Characteristics of Companies
Types of Companies
Several types of companies can be registered under the Corporations Act 2001, but the focus in this Unit will be on 'Limited Companies'. Limited Companies are further divided into Public and Proprietary companies. Limited companies are ones where the owners (shareholders) have limited liability. This means the extent of the individual shareholder's liability in repaying business debts is proportionate to the money they have contributed to the business in the form of share capital. For example, if a shareholder owns 1000 shares at $2 each, the extent of liability they incur is $2000 - the value of their contributed share capital in the company.
The shareholder's personal assets are NOT at risk, they are known to have limited liability. In contrast to a partnership, partners are personally liable for business debts. If one or more partners are incapable of repaying the business debts, the remaining partners must settle the business debts from their personal assets. Also in the case of sole traders, both sole traders and partners in a partnership are personally liable for the business debts and their personal assets are at risk to settle the debts. They are known to have Unlimited Liability.

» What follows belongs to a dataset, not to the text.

CoGa₂IO₈ in Cmmm / DFT (r2SCAN) / electron mass (along a): 0.44 m_e / electron mass (along b): 0.52 m_e / electron mass (along c): 0.61 m_e
lithiophorite (LiMn₃Al₂O₆(OH)₆) / r2SCAN+U+rVV10 / electron mass (along b): 1.7 m_e / electron mass (along a): 2.7 m_e
RbUI₂Br₈ in P1̄ / r2SCAN+rVV10 / electron mass (at 16° from [01−1]): 1.2 m_e / electron mass (at 26° from the normal to the bc plane): 7.7 m_e
Na₂Ca₃Si₃O₁₀ in C2/c / DFT (r2SCAN) / electron mass (at 14° from a): 0.47 m_e / electron mass (at 14° from the normal to the ab plane): 0.50 m_e / electron mass (along b): 0.53 m_e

A Limited Company is required to have the word 'Limited' or 'Ltd' at the end of its name. The features of a Proprietary and Public Company are compared below in the table.
Features of Proprietary Companies
Proprietary companies are not allowed to issue a Prospectus to the general public inviting them to purchase shares or debentures in the business. Capital can be raised internally from existing shareholders and employees. The invitation to buy and sell shares are done privately as Proprietary companies are NOT listed on the stock exchange.
The capital raising abilities of Proprietary companies are limited compared to a Public company as they require a minimum of 1 shareholder but have a maximum number of 50 shareholders.
This structure requires a minimum of 1 company director.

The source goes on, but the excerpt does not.